TASK OBJECTIVE: From the commit page on scaling.py, extract every line of code that the diff shows as removed (marked with a single leading minus sign). Keep page order and leave out the minus sign and indentation.
-- DOCUMENT EXTRACT follows --
Modify scaling.py to prevent constant values

2025-09-19 05:54:20 +00:00 · 2022-07-29 09:34:13 +08:00 · 2022-07-29 09:34:13 +08:00 · 9d7af4be20
commit 9d7af4be20
parent 3c1fddaf48
1 changed files with 23 additions and 12 deletions
--- a/egs/librispeech/ASR/pruned_transducer_stateless7/scaling.py
+++ b/egs/librispeech/ASR/pruned_transducer_stateless7/scaling.py
@ -58,9 +58,10 @@ class ActivationBalancerFunction(torch.autograd.Function):
            if channel_dim < 0:
                channel_dim += x.ndim
            sum_dims = [d for d in range(x.ndim) if d != channel_dim]
-            xgt0 = x > 0
+            x_normalized = x - torch.mean(x, dim=sum_dims, keepdim=True)
+            xgtmean = (x_normalized > 0)
            proportion_positive = torch.mean(
-                xgt0.to(x.dtype), dim=sum_dims, keepdim=True
+                (x > 0).to(x.dtype), dim=sum_dims, keepdim=True
            )
            factor1 = (
                (min_positive - proportion_positive).relu()
@ -74,16 +75,24 @@ class ActivationBalancerFunction(torch.autograd.Function):
                if max_positive != 1.0
                else 0.0
            )
+            # `factor` is a tensor of shape something like (1, 1, num_channels,
+            # 1), containing elements between -1 and 1 that are zero if the
+            # proportion of positive features is between min_positive and
+            # max_positive, max_factor if proportion==0.0 (all features are negative),
+            # and -max_factor if proportion==1.0 (all features are positive).  It is
+            # an amount per channel by which we'll modify the gradient; the sign
+            # of modifying the gradient will depend on the sign of the gradient.
+
            factor = factor1 + factor2
            if isinstance(factor, float):
                factor = torch.zeros_like(proportion_positive)

-            mean_abs = torch.mean(x.abs(), dim=sum_dims, keepdim=True)
+            mean_abs = torch.mean(x_normalized.abs(), dim=sum_dims, keepdim=True)
-- DOCUMENT EXTRACT concluded --
-- RECORDS PROVIDED follows --
Relaxed point defects in SrSc2S4 (Pnma)

Each is one defect in a periodic cell, named by the atoms that it adds and removes. Nearby atoms may have rearranged, and its site needn't be the most stable one. Unless it was free, the lattice is the bulk crystal's, which may come from another functional.

One S vacancy (S47Sc24Sr12, charge +2), loosely relaxed in r2SCAN+rVV10:
83
Lattice="0 -11.3393 0 -11.638 0 0 0 0 -13.6622" pbc="T T T"
S -4.376 -10.395 -13.322
S -4.371 -6.611 -13.323
S -4.37 -2.839 -13.323
S -1.006 -10.394 -12.641
S -1.003 -6.625 -12.574
S -1.002 -2.822 -12.572
Sc -6.746 -10.394 -12.352
Sc -6.737 -6.605 -12.335
Sc -6.737 -2.845 -12.336
Sc -10.924 -8.516 -12.186
Sc -10.921 -4.722 -12.152
Sc -10.923 -0.929 -12.186
S -9.245 -10.394 -11.491
S -9.251 -6.611 -11.495
S -9.25 -2.839 -11.495
Sr -3.051 -8.497 -11.432
Sr -3.039 -4.726 -11.384
Sr -3.052 -0.956 -11.431
S -6.127 -8.503 -10.731
S -6.111 -4.724 -10.72
S -6.127 -0.945 -10.731
S -0.221 -8.58 -9.71
S -0.279 -4.724 -9.748
S -0.223 -0.868 -9.71
Sr -8.785 -8.448 -9.217
Sr -8.786 -1.002 -9.217
S -3.545 -10.395 -9.077
Sr -8.84 -4.726 -9.114
S -3.431 -6.646 -9
S -3.43 -2.803 -8.999
Sc -1.22 -10.393 -8.273
Sc -5.181 -8.468 -8.331
Sc -5.092 -4.724 -8.336
Sc -5.182 -0.983 -8.333
Sc -0.922 -6.626 -8.183
Sc -0.921 -2.822 -8.18
S -6.835 -6.595 -7.864
S -6.836 -2.854 -7.864
S -6.995 -10.395 -7.834
S -10.177 -6.668 -7.174
S -10.176 -2.782 -7.173
S -1.32 -8.577 -6.466
S -1.409 -4.725 -6.482
S -1.32 -0.87 -6.466
S -4.813 -8.516 -5.834
S -4.809 -4.726 -5.817
S -4.813 -0.935 -5.834
Sc -10.658 -4.725 -5.537
Sc -6.524 -10.394 -5.333
Sc -10.712 -8.317 -5.284
Sc -6.523 -6.604 -5.336
Sc -6.524 -2.845 -5.336
Sc -10.714 -1.134 -5.282
S -8.223 -8.512 -4.666
S -8.224 -0.938 -4.667
Sr -2.802 -10.395 -4.551
Sr -2.806 -6.613 -4.574
S -8.192 -4.726 -4.638
Sr -2.807 -2.836 -4.574
S -11.265 -10.394 -3.946
S -11.355 -6.512 -3.836
S -11.356 -2.94 -3.834
S -5.518 -10.396 -2.963
S -5.517 -6.622 -2.965
S -5.518 -2.83 -2.965
Sr -8.599 -10.394 -2.257
S -2.369 -8.504 -2.214
Sr -8.604 -6.603 -2.237
S -2.388 -4.726 -2.196
Sr -8.603 -2.845 -2.236
S -2.368 -0.947 -2.214
Sc -0.708 -10.397 -1.504
Sc -4.88 -8.505 -1.366
Sc -0.757 -6.612 -1.424
Sc -4.882 -4.726 -1.366
Sc -0.758 -2.844 -1.424
Sc -4.88 -0.947 -1.366
S -10.647 -8.499 -1.04
S -10.662 -4.726 -0.999
S -10.648 -0.954 -1.041
S -7.249 -8.5 -0.373
S -7.251 -4.726 -0.369
S -7.248 -0.949 -0.372

One Sr vacancy (S48Sc24Sr11, charge -2), relaxed in r2SCAN+rVV10:
83
Lattice="0 -11.3393 0 -11.638 0 0 0 0 -13.6622" pbc="T T T"
S -4.402 -10.396 -13.278
S -4.396 -6.609 -13.291
S -4.395 -2.842 -13.291
S -1.007 -10.395 -12.676
S -1.004 -6.605 -12.624
S -1.005 -2.843 -12.625
Sc -6.769 -10.395 -12.312
Sc -6.76 -6.615 -12.319
Sc -6.76 -2.837 -12.321
Sc -10.945 -8.513 -12.178
Sc -10.934 -4.721 -12.153
Sc -10.944 -0.931 -12.178
S -9.267 -10.394 -11.465
S -9.262 -6.619 -11.468
S -9.261 -2.831 -11.469
Sr -3.02 -8.507 -11.411
Sr -3.031 -4.727 -11.394
Sr -3.022 -0.946 -11.409
S -6.138 -8.503 -10.715
S -6.136 -4.724 -10.717
S -6.14 -0.948 -10.716
S -0.309 -8.516 -9.791
S -0.31 -4.725 -9.769
S -0.31 -0.936 -9.79
S -3.452 -10.395 -9.061
Sr -8.852 -8.507 -9.096
Sr -8.854 -4.725 -9.103
Sr -8.853 -0.945 -9.098
S -3.446 -6.614 -9.042
S -3.443 -2.839 -9.04
Sc -5.111 -8.513 -8.307
Sc -5.108 -4.726 -8.315
Sc -5.109 -0.942 -8.309
Sc -0.939 -6.639 -8.154
Sc -0.936 -2.813 -8.151
Sc -0.973 -10.395 -8.134
S -6.829 -10.396 -7.852
S -6.831 -6.605 -7.881
S -6.831 -2.843 -7.88
S -10.203 -10.396 -7.216
S -10.192 -6.607 -7.198
S -10.19 -2.844 -7.199
S -1.419 -8.507 -6.494
S -1.42 -0.943 -6.495
S -1.44 -4.727 -6.447
S -4.813 -8.499 -5.829
S -4.795 -4.723 -5.802
S -4.814 -0.956 -5.83
Sc -10.715 -8.524 -5.492
Sc -10.701 -4.725 -5.482
Sc -10.717 -0.928 -5.492
Sc -6.5 -6.637 -5.364
Sc -6.507 -2.811 -5.36
Sc -6.424 -10.394 -5.311
S -8.184 -8.5 -4.67
S -8.187 -0.947 -4.67
S -8.185 -4.729 -4.648
Sr -2.782 -6.772 -4.544
Sr -2.777 -2.681 -4.544
S -11.244 -10.396 -3.883
S -11.329 -6.624 -3.885
S -11.325 -2.827 -3.883
S -5.574 -10.397 -2.902
S -5.511 -6.623 -2.945
S -5.508 -2.831 -2.946
Sr -8.607 -10.392 -2.297
Sr -8.613 -6.622 -2.29
Sr -8.609 -2.829 -2.292
S -2.368 -4.729 -2.213
S -2.374 -8.478 -2.088
S -2.377 -0.975 -2.088
Sc -0.754 -10.399 -1.603
Sc -0.711 -6.632 -1.486
Sc -0.715 -2.826 -1.488
Sc -4.869 -8.526 -1.364
Sc -4.859 -4.726 -1.362
Sc -4.871 -0.928 -1.363
S -10.625 -8.507 -1.029
S -10.623 -4.726 -1.014
S -10.625 -0.949 -1.03
S -7.258 -8.499 -0.356
S -7.249 -4.727 -0.379
S -7.259 -0.951 -0.356

One Sc vacancy (S48Sc23Sr12, charge -3), loosely relaxed in r2SCAN+rVV10:
83
Lattice="0 -11.3393 0 -11.638 0 0 0 0 -13.6622" pbc="T T T"
S -4.375 -6.621 -13.289
S -4.375 -2.828 -13.29
S -4.369 -10.394 -13.245
S -1.009 -10.393 -12.659
S -1.01 -6.616 -12.637
S -1.01 -2.829 -12.637
Sc -6.754 -10.394 -12.312
Sc -6.744 -6.63 -12.321
Sc -6.744 -2.819 -12.322
Sc -10.936 -8.507 -12.179
Sc -10.938 -4.72 -12.157
Sc -10.936 -0.933 -12.177
S -9.267 -10.393 -11.468
S -9.268 -6.619 -11.468
S -9.267 -2.828 -11.468
Sr -3.042 -8.505 -11.361
Sr -3.044 -4.727 -11.38
Sr -3.044 -0.946 -11.36
S -6.118 -8.489 -10.734
S -6.138 -4.724 -10.718
S -6.118 -0.96 -10.735
S -0.302 -8.513 -9.784
S -0.315 -4.723 -9.783
S -0.302 -0.936 -9.783
Sr -8.802 -8.528 -9.072
Sr -8.838 -4.724 -9.099
Sr -8.801 -0.921 -9.073
S -3.427 -10.393 -9.005
S -3.451 -6.616 -9.038
S -3.45 -2.833 -9.038
Sc -5.11 -4.725 -8.294
Sc -5.166 -8.569 -8.234
Sc -0.962 -6.631 -8.177
Sc -0.961 -2.817 -8.175
Sc -5.163 -0.883 -8.236
Sc -0.924 -10.394 -8.142
S -6.824 -10.392 -7.905
S -6.841 -6.602 -7.868
S -6.84 -2.845 -7.866
S -10.189 -10.395 -7.189
S -10.218 -6.602 -7.22
S -10.217 -2.845 -7.22
S -1.406 -8.503 -6.462
S -1.433 -4.724 -6.483
S -1.406 -0.943 -6.461
S -4.762 -8.401 -5.816
S -4.842 -4.722 -5.79
S -4.762 -1.053 -5.814
Sc -10.627 -8.489 -5.457
Sc -10.669 -4.723 -5.481
Sc -10.627 -0.958 -5.455
Sc -6.524 -6.7 -5.332
Sc -6.53 -2.748 -5.328
Sr -2.978 -10.393 -4.627
S -8.266 -8.389 -4.609
Sr -2.817 -6.607 -4.586
S -8.202 -4.729 -4.637
Sr -2.813 -2.843 -4.584
S -8.268 -1.054 -4.608
S -11.333 -10.393 -3.901
S -11.387 -6.585 -3.89
S -11.387 -2.861 -3.889
S -5.463 -10.394 -2.916
S -5.507 -6.613 -2.916
S -5.503 -2.838 -2.917
Sr -8.464 -10.393 -2.494
Sr -8.62 -6.611 -2.291
Sr -8.618 -2.835 -2.294
S -2.364 -8.507 -2.201
S -2.381 -4.728 -2.167
S -2.366 -0.942 -2.201
Sc -0.681 -10.398 -1.544
Sc -0.704 -6.633 -1.508
Sc -0.709 -2.824 -1.508
Sc -4.88 -8.56 -1.369
Sc -4.882 -0.888 -1.37
Sc -4.884 -4.725 -1.342
S -10.614 -8.514 -1.036
S -10.637 -4.724 -1.016
S -10.616 -0.941 -1.035
S -7.258 -8.514 -0.371
S -7.259 -4.725 -0.357
S -7.259 -0.934 -0.371

One Sc vacancy (S48Sc23Sr12, charge -2, atomic moments summing to 0.6 μB), loosely relaxed in r2SCAN+rVV10:
83
Lattice="0 -11.3393 0 -11.638 0 0 0 0 -13.6622" pbc="T T T"
S -4.384 -6.63 -13.276
S -4.385 -2.82 -13.28
S -4.372 -10.396 -13.249
S -1.006 -10.392 -12.658
S -1.006 -6.619 -12.635
S -1.007 -2.827 -12.635
Sc -6.764 -10.394 -12.338
Sc -6.753 -6.626 -12.313
Sc -6.753 -2.823 -12.311
Sc -10.93 -8.511 -12.181
Sc -10.937 -4.72 -12.16
Sc -10.932 -0.931 -12.182
S -9.259 -10.395 -11.453
S -9.264 -6.616 -11.467
S -9.264 -2.829 -11.468
Sr -3.033 -8.508 -11.37
Sr -3.037 -4.725 -11.402
Sr -3.032 -0.944 -11.37
S -6.131 -8.524 -10.703
S -6.137 -4.724 -10.714
S -6.13 -0.925 -10.704
S -0.311 -8.512 -9.783
S -0.317 -4.725 -9.784
S -0.31 -0.937 -9.784
Sr -8.857 -8.493 -9.082
Sr -8.848 -4.721 -9.1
-- RECORDS PROVIDED concluded --
ANSWER TO THIS TASK:
- `xgt0 = x > 0`
- `xgt0.to(x.dtype), dim=sum_dims, keepdim=True`
- `mean_abs = torch.mean(x.abs(), dim=sum_dims, keepdim=True)`